Schmidt, the former Google executive, is bullish on Ukraine’s domestic drone market and has committed $10 million alongside other investors into D3, a Ukrainian start-up accelerator that invests in drones and other defense technology.

“Ukraine has continually out-innovated the enemy,” Schmidt wrote in a column for the Wall Street Journal earlier this month after returning from a recent trip to the country.

Schmidt, who has advised the Pentagon on AI technology, hailed Ukrainian advances in drone technology, including AI software and UAVs that operate without GPS guidance. He shared his belief that drones would play a decisive future role by land, air and sea in demining fields and forming “ruthless swarms of AI-empowered kamikaze drones.”

“The future of war will be dictated and waged by drones,” Schmidt concluded.

Schmidt, who met with Ukraine’s defense minister during another visit to the country last fall, is believed to be interested in contributing millions of dollars in Ukraine to scale up the manufacturing of drones, people familiar with the matter said. A spokeswoman for Schmidt declined to comment.

The acceleration of drone technology has worried security experts given the growing number of non-state actors that have used UAVs for lethal purposes, including Hezbollah in Lebanon, the Houthis in Yemen, the Islamic State in Iraq and Syria, and Mexico-based drug cartels.

But while the cost of building an airplane-size drone like an MQ-9 Reaper is beyond the capabilities of such groups, obtaining and utilizing AI-assisted drone software is not.

“Once that software has been developed, it’s effectively costless for that software to proliferate and be reused elsewhere,” said Paul Scharre, a drone expert at the Center for a New American Security and the author of the book “Four Battlegrounds: Power in the Age of Artificial Intelligence.” “It’s really easy for non-state actors to go online, obtain the software and repurpose it.”

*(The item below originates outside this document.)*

HgGa4As4Se (No. 8) (temperature: 300, grain: 20) was studied in DFT-r2SCAN, where its c-axis lattice thermal conductivity at 300 K from the Boltzmann transport equation with r2SCAN equals 3.19 W/(m K). wolframite-type InVO4 (P2/c) was studied in r²SCAN+rVV10, where its crystallographic density D_x equals 5.85 g/cc, its energy relative to competing phases equals 29 meV per atom and its cohesive energy of the solid equals 5.45 eV/atom. As measured, InVO4 (phase not stated) has a density of 4.61 g/cm³ (crystalline phase). Within HSE06, on the structure from r²SCAN, of the electrons alone, at long wavelengths, ScMoO4 (P2/c) is found to have a refractive index of 2.318 and a double refraction of 0.123. Within DFT-r2SCAN, FeCoB (No. 69) is found to have a largest site-resolved magnetic moment of 2.40 Bohr magnetons, a μ_0M_s of 1.62 T, an absolute spin polarisation at the Fermi level of 59 % and an E(lowest non-FM order) − E(FM) of 102 meV per magnetic atom. The (110) surface of Li4MgPd6Ag4Si16 (F-43m) was studied in DFT-r2SCAN, where its work function equals 4.38 eV. Within DFT-HSE06, Mg3Ga2P4 (No. 15) is found to have a theoretical E_g (direct) of 1.34 eV. Within DFT-HSE06, CoNbO4 (No. 109) is found to have a theoretical E_g (direct) of 3.47 eV. LiBi3O6 (No. 146) was studied in r²SCANh, where its theoretical E_g (direct) equals 3.32 eV, its theoretical band gap with SOC equals 3.07 eV, its crystallographic density D_x equals 8.57 g/cc and its energy relative to competing phases equals 54 meV per atom. a (114)-oriented SrMnPF surface (No. 129) was studied in DFT-r2SCAN, where its surface energy equals 0.92 J m⁻². Within DFT-r2SCAN, alpha-Al4SiC4 is found to have a lattice contribution to the thermal conductivity along a at 300 K (Boltzmann transport, r2SCAN functional) of 32.30 W/(m K), a phonon thermal conductivity along b at 300 K from r²SCAN Boltzmann transport calculations of 32.30 W/(m K), a c-axis lattice thermal conductivity at 300 K from the Boltzmann transport equation with r2SCAN of 20.23 W/(m K), a cutoff MFP giving half of the total lattice thermal conductivity at 300 K by the BTE with the r2SCAN meta-GGA of 46.7 nm, a κ_L (avg., isotopically pure, 300 K, r2SCAN-BTE) of 28.51 W/(m K) and a four-phonon scattering fraction for heat-carrying modes at 300 K from the Boltzmann transport equation with r2SCAN of 3.3 %. Cu2In2SiS6 (No. 5) was studied in DFT-r2SCAN, where its mean atomic volume equals 21.4 Å3/atom. a (151)-oriented FeSiB surface (No. 63) was studied in DFT-r2SCAN, where its work function equals 4.72 eV.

Major military powers have long grappled with the ethics of allowing machines to use lethal force in combat. President Biden’s top military adviser, Gen. Mark A. Milley, has said the United States requires that “humans” remain in the “decision-making loop,” and recently called on other major militaries to adopt the same standards.

The new targeting technology still requires the human operator to select the target, said Kovalchuk, whose drone company also uses the AI software. But once the selection happens, the drone pursues the target and releases the munition — resulting in a gap between the human decision and the lethal act.

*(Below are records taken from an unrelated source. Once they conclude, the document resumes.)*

zinc blende magnesium sulfide was studied in DFT-LDA, where its GH equals 18.73 GPa, its Young's modulus (Voigt–Reuss–Hill average) equals 51.07 GPa, its stiffness matrix element C11 equals 75.27 GPa, its stiffness matrix element C12 equals 55.64 GPa and its stiffness matrix element C44 equals 28.83 GPa.
Within Stillinger-Weber (force field), Zn8S5Se3 in P3m1 is found to have a GH of 30.34 GPa, a Young's modulus (Voigt–Reuss–Hill average) of 81.22 GPa, a stiffness matrix element C11 of 124.3 GPa, a stiffness matrix element C12 of 63.81 GPa, a stiffness matrix element C13 of 61.17 GPa and a stiffness matrix element C33 of 134.7 GPa.
Gd2TiN3 in Immm was studied in SevenNet-0 (machine-learned potential), where its GH equals 81.46 GPa, its Young's modulus (Voigt–Reuss–Hill average) equals 209.2 GPa, its Poisson's ratio from the Hill-averaged bulk and shear moduli equals 0.284, its longitudinal wave speed cL in a polycrystal equals 5.666 km s⁻¹, its transverse wave speed cT in a polycrystalline solid equals 3.112 km s⁻¹ and its Debye temperature from elastic constants equals 435.9 K.
Within PET-MAD-S 1.6 (machine-learned potential), TaWAl6 in P4/mmm is found to have a GH of 89.80 GPa, a Young's modulus (Voigt–Reuss–Hill average) of 221.1 GPa, a stiffness matrix element C11 of 220.7 GPa, a stiffness matrix element C12 of 133.9 GPa, a stiffness matrix element C13 of 52.68 GPa and a stiffness matrix element C33 of 313.5 GPa.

DFT results

intermetallic MoRuAl [I4mm, No. 107] / PBEsol (remark: without LO-TO splitting) / highest phonon wavenumber at q = 0 (without LO–TO splitting): 355 cm-1
Hf3ZrTi2Au3Cu3 [Cmm2], +2.4% uniaxial strain along [001] / r2SCAN (remark: without LO-TO splitting) / highest phonon wavenumber at q = 0 (without LO–TO splitting): 250 cm-1
intermetallic LiScCuAl [F-43m, No. 216], at the lattice parameters of LiScAuAl / PBEsol (remark: without LO-TO splitting) / highest phonon wavenumber at q = 0 (without LO–TO splitting): 383 cm-1
ZrSi5C6 [R3] / PBEsol (remark: without LO-TO splitting) / highest phonon wavenumber at q = 0 (without LO–TO splitting): 889 cm-1
Li2TaBiO6 [R3], +0.5% biaxial strain in the (0001) plane / r2SCAN (remark: without LO-TO splitting) / highest phonon wavenumber at q = 0 (without LO–TO splitting): 789 cm-1
K2BiIO6 [Fm-3m, No. 225] / LDA (remark: without LO-TO splitting) / highest phonon wavenumber at q = 0 (without LO–TO splitting): 646 cm-1
manganese silver tin telluride MnAg2SnTe4 [I-42m, No. 121] / MACE-MPA-0 (machine-learned potential) (remark: without LO-TO splitting) / highest phonon wavenumber at q = 0 (without LO–TO splitting): 173 cm-1
B2NP [P3m1, No. 156], (10-10)-plane biaxial strain: +1% / GFN1-xTB (tight binding) (remark: without LO-TO splitting) / highest phonon wavenumber at q = 0 (without LO–TO splitting): 914 cm-1
intermetallic Mn2CoAl [F-43m, No. 216], +4.5% shear, axes [110] and [001] / PBEsol (remark: doubtful; without LO-TO splitting) / highest phonon wavenumber at q = 0 (without LO–TO splitting): 403 cm-1
YGaAl2 [P4/mmm] / PBEsol (remark: without LO-TO splitting) / highest phonon wavenumber at q = 0 (without LO–TO splitting): 291 cm-1
intermetallic MgZrIrCo [F-43m, No. 216], (110)-plane biaxial strain: +3% / r2SCAN (remark: without LO-TO splitting) / highest phonon wavenumber at q = 0 (without LO–TO splitting): 317 cm-1
Rb2TlI3 [Immm], +0.75% biaxial strain in the (001) plane / PBEsol (remark: without LO-TO splitting) / highest phonon wavenumber at q = 0 (without LO–TO splitting): 84 cm-1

Ukrainians who have tested the new software insist that the machine’s role is limited and “acceptable,” Kovalchuk said. “We’re not targeting civilians,” he said. “And we consider a mistake of five to 10 meters acceptable.”

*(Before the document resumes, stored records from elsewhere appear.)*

Computed values

MoW₄Al (space group C2/m, monoclinic); SevenNet-0 (machine-learned potential); volume per atom: 15.9 Å³/atom
ZrAuZn₂ (space group F4̄3m, cubic); DFT-r2SCAN; volume per atom: 16.9 Å³/atom
Rb2GeBr2I2 (space group I4/mmm); PET-OMat-S+D3(BJ) (machine-learned potential); volume per atom: 39.1 Å³/atom
NiAl₄ (space group I4/mmm, tetragonal); MACE-MPA-0 (machine-learned potential); volume per atom: 14.7 Å³/atom
NbSn₂Se₂S₄ (space group C2/m, monoclinic); HSE06+D3(BJ); volume per atom: 21.9 Å³/atom
Ti₃Ru₂ (space group P4/mmm, tetragonal); r²SCAN+rVV10; volume per atom: 14.8 Å³/atom
BaNiO₂ (space group Cmcm, orthorhombic); DFT-PBEsol; volume per atom: 15.3 Å³/atom; vs experiment: volume 15.66 Å³/atom (diffraction)
In₃GaAs₄ (space group P3m1, trigonal); DFT-r2SCAN; volume per atom: 27.1 Å³/atom
KAgF3 (space group Pnma); DFT-r2SCAN; volume per atom: 15.8 Å³/atom; vs experiment: volume 16.09 Å³/atom (293 K, diffraction)
Sr₂ZnNP (space group P2₁/m, monoclinic); DFT-r2SCAN; volume per atom: 21.8 Å³/atom
Y₂ScZr₃N₆ (space group C2/m, monoclinic); PET-OMat-S (machine-learned potential); volume per atom: 12.8 Å³/atom
Zr₆IrTe₂ (space group P6̄2m, hexagonal); PET-OMat-S (machine-learned potential); volume per atom: 22.0 Å³/atom
Ti2Ru (space group Cmcm); PET-OMAD-S (machine-learned potential); volume per atom: 14.8 Å³/atom
Ag2CdSiTe4 (space group Fmm2); DFT-PBEsol; volume per atom: 30.6 Å³/atom
diamond-cubic Ge (space group Fd3̄m, cubic); DFT (LDA); volume per atom: 22.6 Å³/atom; vs experiment: volume 22.64 Å³/atom (298 K, diffraction)
RaAgPoF (space group P4/nmm, tetragonal); DFT-HSE06; volume per atom: 27.9 Å³/atom
Ni₂AlB₂ (space group P2/m, monoclinic); SOGGA; volume per atom: 9.0 Å³/atom
RbK₃In₄Sb₄H₄ (space group R3m, rhombohedral); DFT-PBEsol; volume per atom: 28.4 Å³/atom
Ag₅ZnAs (space group P4/mmm, tetragonal); DFT-PBEsol (remark: doubtful: it relaxed to a cell whose proportions differ from the given one's by over 8%); volume per atom: 17.5 Å³/atom
Ni9Al2Si (space group P4/mmm); PET-OMat-S (machine-learned potential); volume per atom: 11.0 Å³/atom
Ni₂AuInSb (space group P3m1, trigonal); DFT-r2SCAN; volume per atom: 17.0 Å³/atom
Ta₁₂OsRu₃ (space group I4/mmm, tetragonal); PET-OMat-S (machine-learned potential); volume per atom: 17.1 Å³/atom
NiPdSi (space group P6̄2m, hexagonal); DFT-PBEsol; volume per atom: 12.4 Å³/atom
Ni6CuAgAl4 (space group I4/mmm); DFT (LDA); volume per atom: 11.5 Å³/atom
Al₅InGa₂P₂As₆ (space group Cm, monoclinic); PET-MAD-S 1.6+D3(BJ) (machine-learned potential); volume per atom: 22.6 Å³/atom
CuRhCo₁₂Pd₂ (space group Imm2, orthorhombic); DFT-PBEsol; volume per atom: 11.3 Å³/atom
GdSbO₄ (space group P2/c, monoclinic); SevenNet-0 (machine-learned potential); volume per atom: 13.4 Å³/atom
Nb₃CAs (space group Cmcm, orthorhombic); DFT-r2SCAN; volume per atom: 14.8 Å³/atom
Hf₆NiSe₂ (space group P6̄2m, hexagonal); DFT-PBEsol; volume per atom: 18.2 Å³/atom
LaAuZn₂Si (space group Imm2, orthorhombic); SevenNet-0 (machine-learned potential); volume per atom: 19.6 Å³/atom
ZnCd₄Se₅ (space group I4̄, tetragonal); PET-MAD-S 1.6 (machine-learned potential); volume per atom: 27.5 Å³/atom
Ba₂IrPdIn₄ (space group Amm2, orthorhombic); DFT-PBEsol; volume per atom: 25.4 Å³/atom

Calculated properties

Na3Pu2VSe6 (space group C2/m) was studied in r2SCAN meta-GGA, where its sizes of spin moments (with spin-orbit coupling, Pu) equals 4.41 μB, its sizes of spin moments (with spin-orbit coupling, V) equals 2.37 μB and its net spin moment (with spin-orbit coupling) equals 11.69 μB per formula unit. hexagonal Fe2Ga (space group P63/mmc, no. 194) was studied in r2SCAN meta-GGA, where its states at the Fermi level per eV per atom of its element (Fe 3d) equals 0.76, its states at the Fermi level per eV per atom of its element (Ga 4s) equals 0.039 and its states at the Fermi level per eV per atom of its element (Ga 4p) equals 0.23. Within r2SCAN+rVV10, trigonal Li2HfCl6 (lithium hafnium chloride) (space group P-31c, no. 163) is found to have a mean electron effective mass of 4.30 m_e. Within r2SCAN meta-GGA, monoclinic FeCo2Pd6 (space group C2/m, no. 12) is found to have an electrons per atom (filled shells, Fe 3d) of 6.4, a band centre from the Fermi level (filled shells, Fe 3d) of -3.79 eV, an electrons per atom (filled shells, Co 3d) of 7.6, a band centre from the Fermi level (filled shells, Co 3d) of -2.92 eV, an electrons per atom (filled shells, Pd 4d) of 9.3 and a band centre from the Fermi level (filled shells, Pd 4d) of -2.90 eV. rhombohedral NaLiPb2Br6 (space group R3, no. 146) was studied in HSE06 hybrid DFT, where its calculated least direct gap equals 4.19 eV, its calculated band gap with spin-orbit coupling equals 3.07 eV and its calculated least direct gap with spin-orbit coupling equals 3.10 eV. Ag3In2GaSe6 (space group C2) was studied in r2SCAN+rVV10, where its mean Bader basin volume (Ag) equals 23.7 Å³, its mean Bader basin volume (In) equals 21.0 Å³, its mean Bader basin volume (Ga) equals 14.8 Å³ and its mean Bader basin volume (Se) equals 31.7 Å³. Within r2SCAN meta-GGA, rhombohedral AuIn2S (space group R-3m, no. 166) is found to have an interband ε2 (3 eV) of 11 and an interband ε2 (5 eV) of 5.2. cubic Ca6Sn2O (space group Fm-3m, no. 225) was studied in r2SCAN meta-GGA, where its elastic constant (C11) equals 88.1 GPa, its elastic constant (C12) equals 21.7 GPa and its elastic constant (C44) equals 43.8 GPa. rhombohedral In2HfI6 (space group R-3, no. 148) was studied in r2SCAN+rVV10, where its bulk over shear modulus equals 2.91, its longitudinal sound speed equals 1.95 km/s, its transverse sound speed equals 0.95 km/s, its mean sound speed equals 1.06 km/s, its Debye temperature equals 93 K and its minimum lattice thermal conductivity equals 0.18 W/(m K). Within r2SCAN+rVV10 shifted to the HSE06 gap, C31H16BF13N2 (space group P1) is found to have a refractive index at long wavelengths of 1.89, an electronic permittivity of 3.58, a birefringence at long wavelengths of 0.432, a birefringence at 589 nm of 3.437, an onset of direct absorption at 1 per μm of 2.04 eV and a calculated onset above band gap of 0.00 eV. monoclinic Pd8SnTe2 (space group C2/m, no. 12) was studied in r2SCAN meta-GGA, where its electrons per atom (filled shells, Te 5s) equals 1.7, its band centre from the Fermi level (filled shells, Te 5s) equals -12.44 eV, its electrons per atom (filled shells, Te 5p) equals 4.0 and its band centre from the Fermi level (filled shells, Te 5p) equals -4.79 eV. Within r2SCAN+rVV10, tetragonal BaSrAu (space group I4mm, no. 107) is found to have a permittivity at 633 nm (ε1) of -8.3 and a permittivity at 633 nm (ε2) of 9.8.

Fedorov conceded that the spread of AI technology represents a “threat to the future,” but underscored that Kyiv must prioritize its immediate fight for survival.

The Ukraine conflict is also giving rise to much less sophisticated methods for weaponizing drones.

Each Ukrainian brigade, for instance, is equipped with a 3D printer that troops use to build the mechanism that holds and releases bombs from commercially available drones. The process is easily replicable, experts say.

“Manuals are being published in both Russian and Ukrainian on how to fly a drone, operate a quadcopter and avoid detection,” Bendett said. “Can nefarious actors worldwide use this experience and technology? Absolutely.”

But while technologists have marveled at the innovation happening in Ukraine’s drone space, some caution that it is not a panacea for Kyiv’s daunting military challenges.

Liscovich, the former Uber executive, said Ukraine’s attack drones are unlikely to provide a decisive advantage in the counteroffensive because of their limited range and payload size, and the uneven terrain across many miles of dense Russian minefields and trenches.

Instead, he said, Ukraine’s spy drones hold the most promise for giving Kyiv an edge. “Reconnaissance drones act as a direct multiplier on the efficacy of nearly all weapons in Ukraine’s arsenal, especially artillery, providing the greatest immediate leverage on the battlefield,” he said.